Having done a few of those contract-first conversions of customers myself, I can attest to the uneasy conversation. You know that this is by far the best approach to Real Interop between platforms, but you still feel somewhat slimy: "Doing this yields the best interoperability, but you gotta be careful not to do this… or this… or this… and for God’s sake, don’t do that… or that… or this, either… Oh, and when we codegen all this, all the schema rules we put into place will probably be stripped off by the code-generating utilities we run the schema through, so we’ll probably need to do some validation by hand…." I’m always worried that a client is going to look me in the eye and ask if I’m just trying to create more work for them so they have to keep me around longer as a consultant. Ouch.
The main thing people fail to realize when they go down the ‘contract first’ route is that it is quite likely that they have also gone down the ‘XML first’ route which most of them don’t actually want to take. Folks like Tim Ewald don’t mind the fact that sometimes going ‘contract first’ may mean they can’t use traditional XML Web Service toolkits but instead have to resort to SAX, DOM and XSLT. However for many XML Web Service developers this is actually a problem instead of a solution.

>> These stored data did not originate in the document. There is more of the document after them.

First-principles data

K3OBr in Pm-3m; derived from HSE06, and from the study of self-trapping (r2SCAN, with the carrier's self-interaction removed), with any spin-orbit correction; theoretical band gap (including any spin-orbit correction) minus the self-trapped hole level depth: 1.08 eV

Calculated properties

At the MEAM (force field) level, PtCo8 (space group I4/mmm) shows a volume of 11.7 Å³/atom.
According to PET-MAD-S 1.6 (machine-learned potential), Al2W5C3 (space group R-3m) (-4.5% biaxial strain in the (11-20) plane) has a volume of 12.1 Å³/atom.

{"compound": "tetragonal NaGdRe4O16·4H2O", "space_group": "P-4n2, tetragonal", "method": "r2SCAN+rVV10", "energy of formation [eV/atom]": -1.73}
{"compound": "NiCo2ReO6", "space_group": "R3", "method": "r2SCAN+U", "energy of formation [eV/atom]": -1.43}
{"compound": "NiF3", "space_group": "P212121", "method": "r2SCAN+U", "energy of formation [eV/atom]": -1.80}
{"compound": "cinnabar HgTe", "method": "r2SCAN+rVV10", "energy of formation [eV/atom]": -0.15, "lab value": "HgTe (F-43m): formation enthalpy = -7.6 kcal/mol, or -0.165 eV/atom (298 K)"}
{"compound": "hexagonal Ba3CrSbO3", "space_group": "P6_3/m, hexagonal", "method": "r2SCAN+rVV10", "energy of formation [eV/atom]": -2.39}
{"compound": "orthorhombic Ba2ZnS3", "space_group": "Pnma, orthorhombic", "method": "r2SCANh", "energy of formation [eV/atom]": -2.00}
{"compound": "hexagonal ScMn6Ga2Sn4", "space_group": "P6/mmm, hexagonal", "method": "DFT (r2SCAN)", "energy of formation [eV/atom]": -0.20}
{"compound": "monoclinic Rb2Fe4Se3S3", "space_group": "Pm, monoclinic", "method": "r2SCAN+rVV10", "energy of formation [eV/atom]": -0.86}
{"compound": "tetragonal AgGaS2", "space_group": "P-4m2, tetragonal", "method": "hybrid DFT (HSE06)", "energy of formation [eV/atom]": -0.61, "lab value": "AgGaS2 (I-42d): formation enthalpy = -302.8 kJ/mol (298 K, EMF)"}
{"compound": "InSn2Ge2Te", "space_group": "P-3m1", "method": "r2SCAN+rVV10", "energy of formation [eV/atom]": -0.13}
{"compound": "trigonal Li2SnCl6", "space_group": "P-31c, trigonal", "method": "DFT (r2SCAN)", "energy of formation [eV/atom]": -1.55}
{"compound": "LiBO", "space_group": "Imma", "method": "DFT (PBE)", "energy of formation [eV/atom]": -1.19}
{"compound": "tetragonal TiCoPd2", "space_group": "P4/mmm, tetragonal", "system": "spin-restricted", "method": "DFT (r2SCAN)", "energy of formation [eV/atom]": -0.35}
{"compound": "TiH", "space_group": "F-43m", "method": "DFT (r2SCAN)", "energy of formation [eV/atom]": -0.35}
{"compound": "orthorhombic MnFe2S4", "space_group": "Pmn2_1, orthorhombic", "method": "DFT (r2SCAN)", "energy of formation [eV/atom]": -0.67}
{"compound": "monoclinic ordered W0.5Mo0.5O3", "space_group": "P2_1, monoclinic", "method": "r2SCAN+U", "energy of formation [eV/atom]": -2.04}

Now, I’m not sure I agree 100% with Dare that this is a problem instead of a solution–I think this is a challenge, to be met with the right tools for the job, and again, that tool being the integration of XML into our programming languages. If XML becomes a first-class construct in the language(s), then it becomes MUCH more approachable to take a XML-in/XML-out approach to doing this whole Web service (or whatever we’re going to call it in five years, because I’m pretty sure "Web services" as a term is done) thing.